:: Prompt ::
According to the key terms on gas laws, which quantity stays constant when a process is described as isothermal?

B.3 Gas laws - Key terms

gas laws

laws of physics relating the temperature, volume and pressure of a fixed amount of a gas: Boyle’s law, Charles’ law and Gay-Lussac’s law

pressure, P

force acting normally per unit area: pressure = force/area (SI unit: pascal Pa), 1 Pa = 1 Nm⁻²

amount of gas

the quantity of gas in a container, expressed in term of the number of particles it contains

pascal

derived SI unit for pressure, 1 Pa = 1 Nm⁻²

atmospheric pressure

pressure due to the motions of the gas molecules in the air, can be considered as being due to the weight of the air above an area of 1 m², acts equally in all directions

amount of a substance, n

measure of the number of atomic-scale particles (atoms or molecules) it contains (SI unit: mole)

mole, mol

SI unit of amount of substance (fundamental)

Avogadro constant, Nₐ

the number of particles in 1 mole of a substance: 6.02 × 10²³

molar mass

the mass of a substance that contains 1 mole of its defining particles

circuit breaker

electromagnetic device used to disconnect an electrical circuit in the event of a fault

isothermal

occurring at constant temperature

Boyle’s law

pressure of a fixed amount of gas is inversely proportional to volume (at constant temperature)

Gay-Lussac’s law

for a fixed mass of gas with a constant volume, the pressure is proportional to the kelvin temperature

Charles’ law

volume of a fixed amount of gas is proportional to absolute temperature (at constant pressure)

empirical

based on observation or experiment

universal (molar) gas constant

the constant, R, that appears in the equation of state for an ideal gas (PV = nRT), R = 8.31 Jk⁻¹mol⁻¹

equation of state for an ideal gas, PV=nRT

describes the macroscopic physical behaviour of ideal gases, also called the ideal gas law

piston

a solid cylinder that fits tightly inside a hollow cylinder, trapping a fluid, designed to move as a result of pressure differences

PV diagram

a graphical way of representing changes to the state of a gas during a thermodynamic process

ideal gas

gas which obeys the ideal gas law perfectly, the microscopic particle model of an ideal gas makes several important assumptions about the particles and their motions

average value

any single number used to represent a quantity which is varying

range (data)

:: Data ::
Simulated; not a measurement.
{"formula": "Y2Pd3Ga4", "space_group": "Cmce", "property": "relaxed structure and formation energy", "method": {"name": "r²SCAN", "program": "dft", "known_error": "On alloys and other crystals with few anions or none in our tests, it missed measured formation enthalpies by 0.05 eV per atom and volumes by 1.5% on average. Its competing phases and elements may have used any of our builds. Put on one zero, their energies agreed within 0.13 meV per atom in nine of ten, but about one magnetic run in fifty ended in another state."}, "notes": ["A learned potential took the relaxation's first steps, and DFT finished it. No distortion of lower symmetry was looked for, except any that an order of spins or orbitals brings, so the crystal may be unstable against one.", "The hull is built from a list of measured and predicted phases of these elements, in the same method. Most of those were relaxed by a learned potential and then loosely by DFT, which in a few left the potential's cell as it was.", "In our tests the cohesive energies of 22 transition metals missed by 0.4 eV per atom on average, and a compound carries its elements' errors in proportion.", "The states at the Fermi level are averaged over about 0.1 eV.", "A label such as Pd1 counts that element's sites, in the structure's order.", "The formation energy is relative to hcp Y (ferromagnetic in r²SCAN, unlike the real metal; the moments lower that metal by about 40 meV per Y atom), fcc Pd (ferromagnetic in r²SCAN, unlike the real metal; the moments lower that metal by about 10 meV per Pd atom) and α-Ga.", "Our list of phases has no other structure of this formula, so none was compared."], "values": {"formation_energy_eV_per_atom": -0.804, "energy_above_hull_meV_per_atom": 51, "cohesive_energy_eV_per_atom": 4.35, "band_gap_eV": 0.0, "states_at_fermi_level_per_eV_per_atom": 0.48, "unenhanced_sommerfeld_coefficient_mJ_per_K2_per_mol_of_atoms": 1.12, "density_g_per_cm3": 7.95, "volume_Å3_per_atom": 18.01, "magnetic_order": "none", "dimensions_of_bonding": 3, "is_polar": false, "nearest_neighbours_Å": {"Pd–Ga": 2.54, "Y–Pd": 3.03}, "neighbours": {"Y": "7 Pd at 3.03 to 3.49 Å, 8 Ga at 3.03 to 3.30 Å and 3 Y (1 at 3.59 and 2 at 3.73 Å)", "Pd1": "6 Ga (4 at 2.54 and 2 at 2.68 Å) and 6 Y (4 at 3.37 and 2 at 3.49 Å) [icosahedron]", "Pd2": "5 Ga (1 at 2.57, 2 at 2.61 and 2 at 2.63 Å), 2 Pd at 2.86 Å and 4 Y (2 at 3.03 and 2 at 3.46 Å)", "Ga1": "3 Pd (2 at 2.54 and 1 at 2.57 Å), 4 Ga (2 at 2.86 and 2 at 3.04 Å) and 4 Y (2 at 3.03 and 2 at 3.18 Å)", "Ga2": "5 Pd (2 at 2.61, 2 at 2.63 and 1 at 2.68 Å), 2 Ga at 3.04 Å and 4 Y (2 at 3.08, 1 at 3.10 and 1 at 3.30 Å)"}, "lowest_mixture_of_other_formulas": [{"formula": "YPdGa2", "space_group": "Cmcm", "share_of_atoms": 0.667, "formation_energy_eV_per_atom": -0.857, "structure_is_from": "the Materials Project"}, {"formula": "YPd3Ga2", "space_group": "P6_3/mmc", "share_of_atoms": 0.333, "formation_energy_eV_per_atom": -0.853, "structure_is_from": "Alexandria"}], "energy_above_that_mixture_meV_per_atom": 51}, "structure": {"cell": {"a": 5.717, "b": 15.063, "c": 7.528}, "sites": [["Y", "8f", 0, 0.11, 0.4088], ["Pd", "4a", 0, 0, 0], ["Pd", "8e", 0.25, 0.2685, 0.25], ["Ga", "8e", 0.25, 0.439, 0.25], ["Ga", "8f", 0, 0.178, 0.0196]], "relaxed_in": "r²SCAN", "before_relaxation": {"source": "a calculated one from the Alexandria database", "space_group": "Cmce", "cell": {"a": 5.758, "b": 15.176, "c": 7.591}, "sites": [["Y", "8f", 0, 0.1102, 0.4088], ["Pd", "4a", 0, 0, 0], ["Pd", "8e", 0.25, 0.2693, 0.25], ["Ga", "8e", 0.25, 0.4401, 0.25], ["Ga", "8f", 0, 0.178, 0.0213]]}}, "notes_on_the_results": {"notes": ["The relaxed crystal is itself among the listed phases, one from Alexandria.", "No lower state came from starting with parallel or opposed spins."]}, "run_times": {"relaxation_and_ground_state": ["The learned potential PET-MAD, first guess at the structure, which DFT may not use (18 atoms): 12 s on 4 vCPUs (Intel Xeon).", "r²SCAN single point, 2 runs (18 atoms): 31 s (96 k-points, light settings) and 67 s (36 k-points, spin-polarised) on 4 vCPUs (Intel Xeon).", "r²SCAN single point, 9 runs: from 14 s (18 atoms, 96 k-points, spin-polarised, light settings) to 72 s (36 atoms, 48 k-points, spin-polarised, light settings) on 16 vCPUs, summing to 3.8 min.", "r²SCAN relaxation, 2 runs (18 atoms): 25 s (120 k-points, 6 steps) and 36 s (320 k-points, 3 steps) on 16 vCPUs (Intel Xeon).", "r²SCAN single point with band energies (18 atoms, 160 k-points, bands at 152 k-points): 31 s on 16 vCPUs (Intel Xeon).", "Together these used 93 vCPU-minutes."]}}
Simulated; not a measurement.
{"material": "bilayer graphene", "family": "van der Waals bilayers", "design": {"layer": "graphene"}, "joint": "bilayer graphene", "method": "Two layers in vacuum, at 0 K, with their atoms and lattice relaxed in r²SCAN+rVV10 (PAW, 500 eV, and 700 eV for the lattice). They are also pressed up to 1.2 Å closer and relaxed again, and the lower minimum is kept. Stiffnesses are those between the layers' centres of mass, with each plane of atoms free to move as a whole, and that for shear is the mean of two directions. The parted layers keep the joint's lattice. Where a crystal has two unlike gaps that alternate, only one is calculated. Band gaps are found on a k-mesh, where any spin–orbit shift is r²SCAN's, and any shift to HSE06 is interpolated from a mesh that may be coarser. Energies and forces have no spin–orbit coupling or dipole correction. No other stacking, magnetic order or charge-density wave is sought.", "check_against_measurements": {"summary": "Against the shear modes of few-layer graphene, hBN and 18 stacks of chalcogenides, measured by Raman scattering or pump and probe, the mean shear stiffness was 38% off in a change between two of them, and it met the check's bar only without Bi₂Te₃ (Zhao et al., 2014), which had been set aside beforehand. It was too low in every case, and by 26 to 62% in the tellurides, among them MnBi₂Te₄ (Bartram et al., 2022), the only magnet or ternary, and one crystal's softer direction was threefold off (Froehlicher et al., 2017). Against breathing modes the normal stiffness was too low in 17 of 20 crystals, and most of its error is from Bi₂Te₃ and MnBi₂Te₄, whose measurements others contradict. The gap was 0.15 Å wider on average than 26 bulk crystals' (Crystallography Open Database), or 0.08 Å without the four whose outermost atoms are pnictogens. The work of separation missed its bar, and at 0.19 J/m² off in a change did no better than predicting none.", "properties": {"shear stiffness": {"bar": "met", "least_change_taken_as_resolved": "40%"}, "normal stiffness": {"bar": "missed, with an error in a change of 76% on all 20 crystals, against a bar of 28%, and 104% for predicting no change", "least_change_taken_as_resolved": "80%"}, "gap between the layers": {"bar": "missed, with an error in a change of 0.33 Å, against a bar of 0.15, and 0.64 for predicting no change", "least_change_taken_as_resolved": "0.35 Å"}}, "failed": {"work of separation": "an error in a change of 0.19 J/m², against a bar of 0.10 and 0.19 for predicting no change"}}, "start": "The layers began as they lie in a measured crystal (the Crystallography Open Database's entry 9011577; Trucano and Chen, Nature, 1975). Their gap began at 3.36 Å. Once relaxed, they were pressed 1.2 Å closer and relaxed again, which led to the same energy, within 0.002 J/m².", "spins": "The calculation has no spin polarisation.", "k_mesh": [25, 25], "values": {"normal_stiffness_GPa_per_nm": 107.4, "breathing_mode_per_cm": 89.0, "breathing_mode_share_of_rigid_motion": 1.0, "shear_stiffness_GPa_per_nm": 12.6, "shear_modes_per_cm": [30.5, 30.6], "gap_between_outermost_nuclei_angstrom": 3.382, "nearest_atoms": "C–C", "nearest_distance_angstrom": 3.38, "work_of_separation_J_per_m2": 0.316, "rigid_pull_angstrom_and_J_per_m2": [[-0.3595, 0.1137], [-0.1795, 0.0221], [0.0005, 0.0], [0.1805, 0.0137], [0.3605, 0.0436], [0.5405, 0.0785], [0.7205, 0.1127], [0.9005, 0.1435], [1.0805, 0.1702]], "one_layer_as_it_lies_in_the_joint": {"method": "HSE06 without spin–orbit coupling", "band_gap_eV": 0}, "bilayer": {"method": "HSE06 without spin–orbit coupling", "band_gap_eV": 0}}, "structure_before_relaxing": {"lattice_angstrom": [[2.464, 0.0, 0.0], [-1.232, 2.1339, 0.0], [0.0, 0.0, 19.44]], "symbols": ["C", "C", "C", "C"], "positions_angstrom": [[0.0, 0.0, 8.042], [0.0, 1.423, 8.042], [0.0, 0.0, 11.398], [1.232, 0.711, 11.398]], "layer": [0, 0, 1, 1]}, "structure": {"lattice_angstrom": [[2.4551, 0.0, 0.0], [-1.2275, 2.1262, 0.0], [0.0, 0.0, 19.44]], "symbols": ["C", "C", "C", "C"], "positions_angstrom": [[0.0, 0.0, 8.029], [0.0, 1.417, 8.029], [0.0, 0.0, 11.411], [1.228, 0.709, 11.411]], "layer": [0, 0, 1, 1]}, "run_times": ["r²SCAN+rVV10 relaxation of the lattice in the DFT code, 2 runs (4 atoms): 45 to 76 s each on 4 vCPUs (Intel Xeon).", "r²SCAN+rVV10 relaxation, 3 runs (2 to 4 atoms): 7 to 8 s each on 4 vCPUs (Intel Xeon).", "r²SCAN+rVV10 single points, 3 runs (4 atoms): 40 to 63 s each on 4 vCPUs (Intel Xeon).", "r²SCAN+rVV10 band edges, 4 runs (2 to 4 atoms): 2 to 4 s each on 16 vCPUs (AMD EPYC, Intel Xeon).", "HSE06 band edges, 2 runs (2 to 4 atoms): 8 to 10 s each on 16 vCPUs (AMD EPYC, Intel Xeon)."]}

:: Worked solution ::
Temperature